Image: Adam Glanzman/For The Washington Post

Andrea Sachs

Megan Wright stood on “Jaws Bridge” as people around her leaped through the air and splashed in the water below. She peered over the railing, watching them swim safely to shore. Her partner cajoled her to jump. She shook her head, an emphatic no.

Fifty years ago, the summer blockbuster about a homicidal shark warned millions of moviegoers, “You’ll never go in the water again.” For Universal Studios, it was a provocative tagline. For “Jaws” fans like Wright, a barber from Pittsburgh, it was a prophecy.

‘Jaws’ changed my life forever. It made me afraid of the ocean, afraid of sharks,” said Wright, 47, who holds the permissive uncle who took her to see the movie responsible for her childhood phobia. “I watch these people go out swimming, and I just can’t.”

But their galeophobia (fear of sharks) doesn’t hinder them from pursuing “Jaws” by land. Many fans will cross waters crawling with apex predators to visit the island where, in 1974, a young, inexperienced Steven Spielberg filmed a surprise hit that broke records and won awards. For the movie’s 50th anniversary over the weekend of June 20, hundreds of people traveled by plane, ferry and private boat to reminisce about their first screening, tour the film locations, hobnob with some of the actors and extras, and dare themselves to go in the water.

“The shark did not scare me,” said Cape Cod resident Rose-Emily Calo, who watched the movie with girlfriends when she was 12 years old. “We now have a boat, and we know there are sharks in the water. But it doesn’t matter. I lived in Colombia. There are other things to be afraid of.”

Seven miles off the Massachusetts coast, Martha’s Vineyard is one of the purest examples of set-jetting, the travel trend based on visiting movie or TV show sites.

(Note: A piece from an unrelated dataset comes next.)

"Si", "Ge", "Ge", "Ge", "Ge", "Ge", "Ge", "Ge", "Si", "Ge", "Ge", "Ge", "Ge", "Ge", "Ge", "Ge", "Ge", "Ge", "Ge", "Ge", "Ge", "Ge", "Ge", "Ge", "Ge"], "positions_A": [[0.07, 11.187, 1.121], [0.056, 1.386, 2.954], [2.041, 2.807, 2.963], [2.049, 4.241, 1.035], [0.056, 11.204, 4.815], [0.029, 1.393, 6.944], [2.107, 2.944, 6.941], [2.069, 4.235, 4.905], [0.057, 5.557, 1.126], [0.051, 7.099, 2.943], [2.034, 8.487, 2.958], [2.049, 9.89, 1.037], [0.169, 5.636, 4.801], [0.032, 7.087, 6.946], [2.107, 8.626, 6.953], [2.048, 9.892, 4.909], [3.927, 0.028, 1.018], [3.959, 1.387, 2.961], [5.979, 2.632, 2.891], [5.944, 4.253, 1.059], [3.941, 0.048, 4.933], [3.933, 1.391, 6.955], [5.833, 2.788, 7.054], [5.958, 4.25, 4.922], [3.935, 5.713, 1.016], [3.952, 7.094, 2.956], [5.966, 8.374, 2.97], [5.949, 9.89, 1.031], [3.859, 5.795, 4.938], [3.937, 7.108, 6.953], [5.859, 8.514, 6.929], [5.946, 9.896, 4.901], [0.07, 11.187, 9.048], [0.056, 1.386, 10.881], [2.041, 2.807, 10.89], [2.049, 4.241, 8.963], [0.056, 11.204, 12.742], [0.029, 1.393, 14.872], [2.107, 2.944, 14.869], [2.069, 4.235, 12.833], [0.057, 5.557, 9.054], [0.051, 7.099, 10.871], [2.034, 8.487, 10.886], [2.049, 9.89, 8.964], [0.169, 5.636, 12.728], [0.032, 7.087, 14.874], [2.107, 8.626, 14.881], [2.048, 9.892, 12.837], [3.927, 0.028, 8.945], [3.959, 1.387, 10.888], [5.979, 2.632, 10.819], [5.944, 4.253, 8.987], [3.941, 0.048, 12.861], [3.933, 1.391, 14.883], [5.833, 2.788, 14.981], [5.958, 4.25, 12.85], [3.935, 5.713, 8.943], [3.952, 7.094, 10.884], [5.966, 8.374, 10.897], [5.949, 9.89, 8.959], [3.859, 5.795, 12.865], [3.937, 7.108, 14.881], [5.859, 8.514, 14.856], [5.946, 9.896, 12.828], [0.005, 0.027, 16.873], [0.009, 1.393, 18.812], [1.965, 2.816, 18.852], [1.994, 4.235, 16.85], [0.028, 11.299, 20.785], [0.009, 1.392, 22.813], [1.992, 2.84, 22.771], [1.99, 4.227, 20.807], [0.005, 5.655, 16.847], [0.009, 7.067, 18.838], [1.994, 8.504, 18.852], [1.966, 9.922, 16.851], [0.029, 5.625, 20.812], [0.01, 7.067, 22.786], [1.99, 8.51, 22.773], [1.993, 9.898, 20.808], [3.991, 0.004, 16.847], [3.987, 1.416, 18.837], [6.025, 2.786, 18.83], [5.998, 4.234, 16.851], [3.968, 11.277, 20.812], [3.986, 1.416, 22.787], [5.999, 2.809, 22.794], [6.003, 4.227, 20.807], [3.991, 5.649, 16.85], [3.987, 7.072, 18.834], [5.998, 8.474, 18.83], [6.025, 9.921, 16.851], [3.968, 5.619, 20.808], [3.987, 7.073, 22.79], [6.003, 8.48, 22.795], [5.998, 9.898, 20.809], [0.005, 0.027, 24.804], [0.009, 1.393, 26.743], [1.965, 2.816, 26.783], [1.994, 4.235, 24.782], [0.028, 11.299, 28.716], [0.009, 1.392, 30.745], [1.992, 2.84, 30.703], [1.99, 4.227, 28.738], [0.005, 5.655, 24.778], [0.009, 7.067, 26.77], [1.994, 8.504, 26.784], [1.966, 9.922, 24.783], [0.029, 5.625, 28.744], [0.01, 7.067, 30.718], [1.99, 8.51, 30.704], [1.993, 9.898, 28.74], [3.991, 0.004, 24.779], [3.987, 1.416, 26.769], [6.025, 2.786, 26.761], [5.998, 4.234, 24.782], [3.968, 11.277, 28.743], [3.986, 1.416, 30.719], [5.999, 2.809, 30.726], [6.003, 4.227, 28.739], [3.991, 5.649, 24.782], [3.987, 7.072, 26.765], [5.998, 8.474, 26.762], [6.025, 9.921, 24.783], [3.968, 5.619, 28.739], [3.987, 7.073, 30.722], [6.003, 8.48, 30.727], [5.998, 9.898, 28.74]]}, "superlattice_after_relaxing": {"cell_A": [[7.992, 0.0, 0.0], [0.0, 11.302, 0.0], [0.0, 0.0, 31.718]], "symbols": ["Al", "P", "Al", "P", "Al", "Sb", "Ga", "P", "Al", "P", "Al", "P", "Al", "Sb", "Ga", "P", "Ga", "P", "Al", "As", "Al", "P", "Al", "Sb", "Al", "P", "Al", "As", "Al", "P", "Ga", "As", "Al", "P", "Al", "P", "Al", "Sb", "Ga", "P", "Al", "P", "Al", "P", "Al", "Sb", "Ga", "P", "Ga", "P", "Al", "As", "Al", "P", "Al", "Sb", "Al", "P", "Al", "As", "Al", "P", "Ga", "As", "Si", "Si", "Ge", "Ge", "Ge", "Ge", "Ge", "Si", "Ge", "Ge", "Ge", "Ge", "Ge", "Ge", "Ge", "Si", "Ge", "Ge", "Ge", "Ge", "Ge", "Ge", "Ge", "Ge", "Ge", "Ge", "Ge", "Ge", "Ge", "Ge", "Ge", "Ge", "Si", "Si", "Ge", "Ge", "Ge", "Ge", "Ge", "Si", "Ge", "Ge", "Ge", "Ge", "Ge", "Ge", "Ge", "Si", "Ge", "Ge", "Ge", "Ge", "Ge", "Ge", "Ge", "Ge", "Ge", "Ge", "Ge", "Ge", "Ge", "Ge", "Ge", "Ge"], "positions_A": [[0.066, 11.223, 1.002], [0.06, 1.293, 2.934], [2.027, 2.711, 2.959], [1.997, 4.168, 1.052], [0.058, 11.11, 4.79], [0.027, 1.31, 6.918], [2.107, 2.858, 6.913], [2.076, 4.153, 4.885], [0.06, 5.586, 1.043], [0.055, 7.023, 2.937], [2.022, 8.412, 2.933], [2.003, 9.825, 1.005], [0.173, 5.543, 4.774], [0.033, 7.001, 6.918], [2.106, 8.543, 6.92], [2.055, 9.814, 4.882],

Since Spielberg landed on Martha’s Vineyard’s shores, little has changed, at least aesthetically. The timeless island and its fictional counterpart, Amity Island, are almost twinsies, despite the age gap.

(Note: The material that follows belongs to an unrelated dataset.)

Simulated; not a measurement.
{"formula": "PtV5Te12", "space_group": "Cm", "property": "band gap", "method": {"name": "HSE06, without phonons or spin–orbit coupling", "program": "dft", "known_error": "In our tests HSE06 left no gap in two magnets that are measured to have one of about 1 eV or more."}, "notes": ["The calculation keeps the crystal's symmetry, so it could miss a gap that needs orbitals or charges to order, or atoms to pair.", "The remaining notes are on the crystal's structure and ground state.", "r²SCAN+rVV10 can give a metal moments that are too large, or that the real one lacks, and can choose the wrong order."], "caution": "Some of these results are doubtful; see the notes after them.", "structure": {"cell": {"a": 6.502, "b": 11.151, "c": 13.225, "beta": 99.38}, "sites": [["Pt", "2a", 0, 0, 0], ["V", "2a", 0.4471, 0, 0.5011], ["V", "4b", 0.443, 0.1422, 0.9984], ["V", "4b", 0.4989, 0.3321, 0.4964], ["Te", "2a", 0.1015, 0, 0.3647], ["Te", "2a", 0.2454, 0, 0.8547], ["Te", "2a", 0.7018, 0, 0.1239], ["Te", "2a", 0.8408, 0, 0.6133], ["Te", "4b", 0.1123, 0.339, 0.3751], ["Te", "4b", 0.1672, 0.1801, 0.1228], ["Te", "4b", 0.2642, 0.3332, 0.8864], ["Te", "4b", 0.3612, 0.1715, 0.6291]], "relaxed_in": "r²SCAN+rVV10", "starting_structure": "a calculated one from the Alexandria database"}, "values": {"band_gap_eV": 0.0}, "ground_state": {"method": "r²SCAN+rVV10", "program": "dft", "energy_above_hull_meV_per_atom": 107, "band_gap_eV": 0.0, "band_gap_with_spin_orbit_eV": 0.0, "magnetic_order": "ferromagnetic", "kind_of_order_is_decided_in_this_method": false}, "notes_on_the_results": {"notes": ["Neither spin has a gap at the Fermi level in HSE06.", "HSE06's state is the lower of two that were found with the d or f orbitals filled differently, by 1 meV per atom.", "The remaining notes are on the crystal's structure and ground state.", "The crystal's relaxation began in space group C2/m with 18 atoms in the primitive cell, and didn't keep that symmetry.", "The magnetic order is undecided, since the lowest states are too close to rank with confidence."]}, "run_times": {"this_property": ["HSE06 single point with band energies, 2 runs (18 atoms, 32 k-points, bands at 8 k-points, spin-polarised): 3.0 to 3.5 min each on 32 vCPUs (Intel Xeon).", "PBEsol+U single point, 7 runs (18 atoms, 9 k-points, spin-polarised): 17 to 85 s each on 4 vCPUs (Intel Xeon), summing to 6.1 min.", "PBEsol+U search for the lowest filling of the orbitals (18 atoms, 9 k-points, spin-polarised, light settings): 19 min on 4 vCPUs (Intel Xeon).", "Together these used 5.1 vCPU-hours."]}}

“People on ‘Jaws’ pilgrimages can walk through these locations and really feel like they’re on the movie set,” said Mike Currid, a summer resident who has been leading “Jaws” walking tours for 15 years. “We’re afforded that luxury because of our whaling history and because of the buildings we have protected for some 200, 250, 350 years. That protects our ‘Jaws’ history, too.”

The locals hired as extras or assistants also returned to island life after their Hollywood minute. They are now the police chief of Oak Bluffs (Jonathan Searle, the delinquent kid who wore a cardboard fin); a real estate mogul who holds court on a bench by Scoops Ice Cream in Edgartown (Geno Courtney, Town Hall scene); and a real estate agent who shows multimillion-dollar homes (Rene Ben Davis, young sailor in the estuary).

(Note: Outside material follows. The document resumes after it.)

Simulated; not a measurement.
{"material": "amorphous Y₀.₈B₀.₂O₁.₀₉N₀.₂₇ on GaN", "family": "amorphous insulators on GaN and silicon carbide", "design": {"channel": "GaN", "host": "Y", "guest": "B", "share": 0.2, "nitrogen": 0.2}, "what": "one periodic stack of amorphous Y₀.₈B₀.₂O₁.₀₉N₀.₂₇ and GaN(0001), with two interfaces", "formula": "Ga120Y37B9H18N134O57", "method": "Quenched from the melt with the learned potential PET-MAD, and partly relaxed in r²SCAN with the channel's inner planes held. The barriers use this stack's line-up, HSE06 edges for the channel, and dielectric-dependent PBE0 edges for the vibrating glass. The channel is two mirrored halves, whose backs are capped with hydrogen and face each other across a gap.", "check_against_measurements": {"summary": "Barriers for holes were compared with 18 photoemission values from three groups, mostly of simple oxides on GaN. A change of insulator within one group's values was 0.63 eV off, against 1.03 eV for predicting no change, but among the metal oxides alone it was hardly better than predicting no change. Barriers for electrons failed the same check (1.6 eV off, no better than no change), and oxynitrides, the interface's own dipole and the other properties are unchecked.", "properties": {"barrier for holes": {"bar": "missed, with an error in a change of 0.63 eV, where 0.5 was allowed and predicting no change gives 1.03", "least_change_taken_as_resolved": "0.65 eV"}}, "failed": {"barrier for electrons": "an error in a change of 1.63 eV, against a bar of 0.50 and 1.60 for predicting no change"}}, "known_limit": "Against 12 measured cases on GaN and SiC, ten of this method's conduction edges were within about 0.8 eV, as often high as low. MgO's was about 3 eV too low, and that of an oxide of Al and Ti 1.5 eV too high. So a change in the barrier for electrons between insulators was no better than predicting none.", "caveats": ["By our own rule, a cell is partly crystallised if its cations' strongest Bragg peak is over half a perfect crystal's. Glassy ones have 0.15 to 0.4 of it, and some lie between.", "The hybrid's gaps of these glasses can miss those of real films by about 2 eV either way. Silica's is 9.9 eV against a measured 8.9 (Afanas'ev and Stesmans, 2000), and MgO's barriers on GaN are 2.3 eV for holes and 0.1 for electrons, against a measured 1.2 and 2.8 (Supardan and colleagues, 2019)."], "quench_ps": 13.8, "partly_crystallised": false, "strongest_bragg_peak_of_the_cations": 0.168, "barriers_ev": {"electrons": 1.563, "holes": -0.083}, "r2scan_gap_at_one_k_point_ev": 1.362, "largest_force_left_ev_angstrom": 0.081, "structure_from_learned_potential": {"lattice_angstrom": [[9.567, 5.524, 0.0], [-9.567, 5.524, 0.0], [0.0, 0.0, 46.583]], "sites_fractional": [["Ga", 0.0003, 0.4946, 0.6006], ["Ga", 0.1623, 0.8229, 0.6031], ["Ga", 0.9999, 0.9951, 0.6018], ["Ga", 0.1645, 0.3248, 0.6056], ["Ga", 0.3361, 0.6646, 0.6056], ["Ga", 0.3318, 0.1603, 0.6006], ["Ga", 0.4932, 0.4894, 0.6032], ["Ga", 0.6676, 0.8239, 0.6049], ["Ga", 0.5006, 0.991, 0.6014], ["Ga", 0.6646, 0.3331, 0.5972], ["Ga", 0.8358, 0.6612, 0.6038], ["Ga", 0.8357, 0.1638, 0.5993], ["N", 0.1703, 0.6617, 0.5887], ["N", 0.331, 0.9894, 0.5891], ["N", 0.1654, 0.1635, 0.5887], ["N", 0.3288, 0.4947, 0.5908], ["N", 0.5022, 0.8254, 0.5894], ["N", 0.4958, 0.329, 0.5856], ["N", 0.6655, 0.657, 0.5901], ["N", 0.8302, 0.992, 0.5889], ["N", 0.6645, 0.1618, 0.5882], ["N", 0.8356, 0.4971, 0.5873], ["N", 0.9993, 0.8286, 0.5883], ["N", 0.0046, 0.331, 0.5883], ["Ga", 0.1684, 0.6668, 0.5469], ["Ga", 0.3326, 0.9982, 0.5467], ["Ga", 0.1664, 0.1671, 0.5467], ["Ga", 0.3324, 0.4993, 0.5479], ["Ga", 0.5002, 0.8311, 0.5471], ["Ga", 0.4988, 0.3336, 0.5451], ["Ga", 0.6666, 0.6651, 0.5475], ["Ga", 0.8324, 0.9975, 0.5467], ["Ga", 0.666, 0.1655, 0.5459], ["Ga", 0.8344, 0.5011, 0.5458], ["Ga", 0.0, 0.8326, 0.5467], ["Ga", 0.002, 0.3339, 0.5463], ["N", 0.0, 0.5, 0.5328], ["N", 0.1667, 0.8333, 0.5328], ["N", 0.0, 0.0, 0.5328], ["N", 0.1667, 0.3333, 0.5328], ["N", 0.3333, 0.6667, 0.5328], ["N", 0.3333, 0.1667, 0.5328], ["N", 0.5, 0.5, 0.5328], ["N", 0.6667, 0.8333, 0.5328], ["N", 0.5, 0.0, 0.5328], ["N", 0.6667, 0.3333, 0.5328], ["N", 0.8333, 0.6667, 0.5328], ["N", 0.8333, 0.1667, 0.5328], ["Ga", 0.0, 0.5, 0.4908], ["Ga", 0.1667, 0.8333, 0.4908], ["Ga", 0.0, 0.0, 0.4908], ["Ga", 0.1667, 0.3333, 0.4908], ["Ga", 0.3333, 0.6667, 0.4908], ["Ga", 0.3333, 0.1667, 0.4908], ["Ga", 0.5, 0.5, 0.4908], ["Ga", 0.6667, 0.8333, 0.4908], ["Ga", 0.5, 0.0, 0.4908], ["Ga", 0.6667, 0.3333, 0.4908], ["Ga", 0.8333, 0.6667, 0.4908], ["Ga", 0.8333, 0.1667, 0.4908], ["N", 0.1667, 0.6667, 0.4771], ["N", 0.3333, 1.0, 0.4771], ["N", 0.1667, 0.1667, 0.4771], ["N", 0.3333, 0.5, 0.4771], ["N", 0.5, 0.8333, 0.4771], ["N", 0.5, 0.3333, 0.4771], ["N", 0.6667, 0.6667, 0.4771], ["N", 0.8333, 1.0, 0.4771], ["N", 0.6667, 0.1667, 0.4771], ["N", 0.8333, 0.5, 0.4771], ["N", 0.0, 0.8333, 0.4771], ["N", 1.0, 0.3333, 0.4771], ["Ga", 0.1667, 0.6667, 0.4351], ["Ga", 0.3333, 1.0, 0.4351], ["Ga", 0.1667, 0.1667, 0.4351], ["Ga", 0.3333, 0.5, 0.4351], ["Ga", 0.5, 0.8333, 0.4351], ["Ga", 0.5, 0.3333, 0.4351], ["Ga", 0.6667, 0.6667, 0.4351], ["Ga", 0.8333, 1.0, 0.4351], ["Ga", 0.6667, 0.1667, 0.4351], ["Ga", 0.8333, 0.5, 0.4351], ["Ga", 0.0, 0.8333, 0.4351], ["Ga", 1.0, 0.3333, 0.4351], ["N", 0.0, 0.5, 0.4213], ["N", 0.1667, 0.8333, 0.4213], ["N", 0.0, 0.0, 0.4213], ["N", 0.1667, 0.3333, 0.4213], ["N", 0.3333, 0.6667, 0.4213], ["N", 0.3333, 0.1667, 0.4213], ["N", 0.5, 0.5, 0.4213], ["N", 0.6667, 0.8333, 0.4213], ["N", 0.5, 0.0, 0.4213], ["N", 0.6667, 0.3333, 0.4213], ["N", 0.8333, 0.6667, 0.4213], ["N", 0.8333, 0.1667, 0.4213], ["Ga", 0.0, 0.5, 0.3793], ["Ga", 0.1667, 0.8333, 0.3793], ["Ga", 0.0, 0.0, 0.3793], ["Ga", 0.1667, 0.3333, 0.3793], ["Ga", 0.3333, 0.6667, 0.3793], ["Ga", 0.3333, 0.1667, 0.3793], ["Ga", 0.5, 0.5, 0.3793], ["Ga", 0.6667, 0.8333, 0.3793], ["Ga", 0.5, 0.0, 0.3793], ["Ga", 0.6667, 0.3333, 0.3793], ["Ga", 0.8333, 0.6667, 0.3793], ["Ga", 0.8333, 0.1667, 0.3793], ["N", 0.1667, 0.6667, 0.3656], ["N", 0.3333, 1.0, 0.3656], ["N", 0.1667, 0.1667, 0.3656], ["N", 0.3333, 0.5, 0.3656], ["N", 0.5, 0.8333, 0.3656], ["N", 0.5, 0.3333, 0.3656], ["N", 0.6667,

“Because Steven and his team kept things so close to the island, those same people that are still with us are still telling those tales,” said Erica Ashton, executive director of Martha’s Vineyard Chamber of Commerce. “The islanders are really proud that the movie put Martha’s Vineyard on the map.”

Dan and Steve Perrault pose for a photo during the “Jaws” 50th anniversary event at Martha’s Vineyard Museum on June 22.

Image: Adam Glanzman/For The Washington Post

A fateful storm for the Vineyard

Martha’s Vineyard almost wasn’t Amity Island; Nantucket was. During a scouting mission, production designer Joe Alves was headed to that other Massachusetts island when a snowstorm suspended ferry service. The boat to the Vineyard was still running, however, and he boarded it.

Though “Jaws” author Peter Benchley had previously dismissed the island, reportedly saying “I don’t think there’s anything there,” according to a MV Museum exhibit about the film, Alves found everything there.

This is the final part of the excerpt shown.